The Destruction of the Temple was seen as a similar judgment, which each year we try to correct through acts of self-denial and supplication. The Talmud teaches that the cause of the Destruction was the fact that the people acted with sinat chinam – baseless hatred – towards each other.
This past week – the same week on which we began to prepare for Tisha b’Av, we experienced record temperatures – temperatures above 40 degrees centigrade, which many of us will only have experienced previously on holidays to desert resorts or perhaps a busy Tel Aviv market.
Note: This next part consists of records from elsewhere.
rock-salt TiC (Fm-3m) by DFT-PBEsol -> Poisson's ratio (Hill average) 0.217, longitudinal speed of sound in a polycrystal 10.16 km/s, transverse speed of sound in a polycrystal 6.109 km/s, elastic Debye temperature 937.4 K; vs measured: Poisson's ratio 0.19 (bulk value), longitudinal speed of sound 10.12 km/s (ceramic, ultrasonic pulse-echo), transverse speed of sound 6.1 km/s (ceramic, 96% dense, pulse-echo ultrasonic), Debye temperature 916 K (single crystal)
NaCl-type sodium hydride by DFT-PBE -> Poisson's ratio (Hill average) 0.175, longitudinal speed of sound in a polycrystal 5.904 km/s, transverse speed of sound in a polycrystal 3.706 km/s, elastic Debye temperature 502.6 K
c-boron arsenide by DFT-PBEsol -> Poisson's ratio (Hill average) 0.148, Vickers hardness (empirical estimate) 19.48 GPa, longitudinal speed of sound in a polycrystal 7.713 km/s, transverse speed of sound in a polycrystal 4.957 km/s, elastic Debye temperature 679.7 K; vs measured: Poisson's ratio 0.22 (cubic), microindentation hardness 19 GPa (sphalerite, approximate value), Debye temperature 800 K (zincblende)
zinc-blende CdTe (F-43m), at 1.5 GPa by DFT-PBEsol -> Poisson's ratio (Hill average) 0.373, longitudinal speed of sound in a polycrystal 3.318 km/s, transverse speed of sound in a polycrystal 1.493 km/s, elastic Debye temperature 156.2 K; vs measured: CdTe (zincblende, F-43m) at ambient pressure: Poisson's ratio 0.41, longitudinal speed of sound 3.4 km/s (300 K), transverse speed of sound 1.7 km/s (300 K), Debye temperature 160 K (calorimetric, low-temperature limit)
rock-salt sodium fluoride (No. 225) by DFT-PBE -> Poisson's ratio (Hill average) 0.231, longitudinal speed of sound in a polycrystal 5.655 km/s, transverse speed of sound in a polycrystal 3.345 km/s, elastic Debye temperature 469.8 K; vs measured: Poisson's ratio 0.24 (single crystal, 300 K, isotropic average of handbook single-crystal elastic constants), longitudinal speed of sound 5.66 km/s (rock salt, polycrystal), transverse speed of sound 3.34 km/s (rock salt, polycrystal), Debye temperature 492 K (cubic, single crystal)
K (Im-3m) by DFT-PBE -> Poisson's ratio (Hill average) 0.348; vs measured: Poisson's ratio 0.35 (bcc)
B3 zinc oxide by DFT-PBEsol -> Poisson's ratio (Hill average) 0.379, longitudinal speed of sound in a polycrystal 5.887 km/s, transverse speed of sound in a polycrystal 2.603 km/s, elastic Debye temperature 384.4 K; vs measured: ZnO (P63mc): Poisson's ratio 0.358 (single crystal), transverse speed of sound 2.84 km/s (Voigt-Reuss-Hill average of measured elastic constants), Debye temperature 419 K (298 K, from elastic constants, sound velocities); ZnO (hexagonal, point group 6mm, P63mc): longitudinal speed of sound 6400 m/s (single crystal, extensional mode)
rock-salt lanthanum phosphide (No. 225) by DFT-PBEsol -> Poisson's ratio (Hill average) 0.253, longitudinal speed of sound in a polycrystal 5.143 km/s, transverse speed of sound in a polycrystal 2.958 km/s, elastic Debye temperature 327.3 K
HfTa3C4 (No. 221) by DFT-PBEsol -> Poisson's ratio (Hill average) 0.207, longitudinal speed of sound in a polycrystal 6.673 km/s, transverse speed of sound in a polycrystal 4.057 km/s, elastic Debye temperature 596.3 K
B1 potassium fluoride by DFT-PBEsol -> Poisson's ratio (Hill average) 0.272, longitudinal speed of sound in a polycrystal 4.759 km/s, transverse speed of sound in a polycrystal 2.665 km/s, elastic Debye temperature 332.7 K; vs measured: Poisson's ratio 0.275 (NaCl structure, polycrystal, 298 K, Voigt-Reuss-Hill average of single-crystal constants, from single-crystal elastic constants), longitudinal speed of sound 4.618 km/s (rock salt, 295 K, Hill average of single-crystal constants, ultrasonic pulse), transverse speed of sound 2.609 km/s (rock salt, 298 K, Hill average of single-crystal constants, ultrasonic pulse), Debye temperature 336 K (calorimetric, low-temperature limit)
B2 cesium chloride by DFT-r2SCAN -> Poisson's ratio (Hill average) 0.251, longitudinal speed of sound in a polycrystal 2.921 km/s, transverse speed of sound in a polycrystal 1.684 km/s, elastic Debye temperature 169.4 K; vs measured: Poisson's ratio 0.264 (isotropic value compiled from measured elastic data), longitudinal speed of sound 2.809 km/s (CsCl type, 298 K, Hill average from single-crystal constants, ultrasonic pulse), transverse speed of sound 1.594 km/s (CsCl type, 286 K, Hill average from single-crystal constants, ultrasonic pulse), Debye temperature 180 K (calorimetric, approximate high-temperature limit)
clausthalite (lead selenide), at p = 2 GPa by DFT-PBE -> Poisson's ratio (Hill average) 0.274, longitudinal speed of sound in a polycrystal 3.399 km/s, transverse speed of sound in a polycrystal 1.897 km/s, elastic Debye temperature 205.1 K; vs measured: PbSe (Fm-3m) at ambient pressure: Poisson's ratio 0.27 (polycrystal, PECS sintered), longitudinal speed of sound 3200 m/s (300 K, ultrasonic pulse-echo), transverse speed of sound 1750 m/s (300 K, ultrasonic pulse-echo); PbSe (cubic, Fm-3m) at ambient pressure: Debye temperature 138 K (single crystal)
rock-salt MgSe (Fm-3m) by DFT-PBEsol -> Poisson's ratio (Hill average) 0.221, longitudinal speed of sound in a polycrystal 5.424 km/s, transverse speed of sound in a polycrystal 3.246 km/s, elastic Debye temperature 392.8 K
B1 yttrium nitride by DFT-PBEsol -> Poisson's ratio (Hill average) 0.200, longitudinal speed of sound in a polycrystal 7.568 km/s, transverse speed of sound in a polycrystal 4.636 km/s, elastic Debye temperature 627.7 K
cubic perovskite cesium calcium fluoride by DFT-PBEsol -> Poisson's ratio (Hill average) 0.269, longitudinal speed of sound in a polycrystal 4.676 km/s, transverse speed of sound in a polycrystal 2.631 km/s, elastic Debye temperature 331.8 K
pyrite iron disulfide (No. 205) by DFT-PBEsol -> Poisson's ratio (Hill average) 0.175, longitudinal speed of sound in a polycrystal 8.551 km/s, transverse speed of sound in a polycrystal 5.369 km/s, elastic Debye temperature 756.2 K; vs measured: Poisson's ratio 0.15 (pyrite, isotropic polycrystalline average), longitudinal speed of sound 8.1 km/s (pyrite, isotropic polycrystalline average), transverse speed of sound 5.18 km/s (pyrite), Debye temperature 645 K (calorimetric, from T^3 region of heat capacity)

Such temperatures are unprecedented, but this week climate scientists have been preparing us for the idea that such conditions will not be considered so unusual for much longer – these temperatures are set to become the norm.
We know the cause of this – it is not hatred towards each other, but a lack of concern for how human actions might affect our planet.
Rabbi Alan Lew characterises the feeling of Destruction and desolation of this time of year as the beginning of our journey to the High Holy Days – particularly of Yom Kippur, in which we will face up to our responsibility in the world, and our power to change it, and culminating in Sukkot, in which we literally build our temporary huts that lack the grandeur of the Temple but do acknowledge our closeness to the planet – acknowledges that our fate is bound up with the very planet we call home.
So, as the beginning of the three weeks set us on our journey to self-discovery and awareness of our own power and responsibility, may the heat this week set us on a journey to a society that is more cognisant of our responsibility to the planet, and a better understanding of how we might build a world in which 40 degrees in London is not the norm.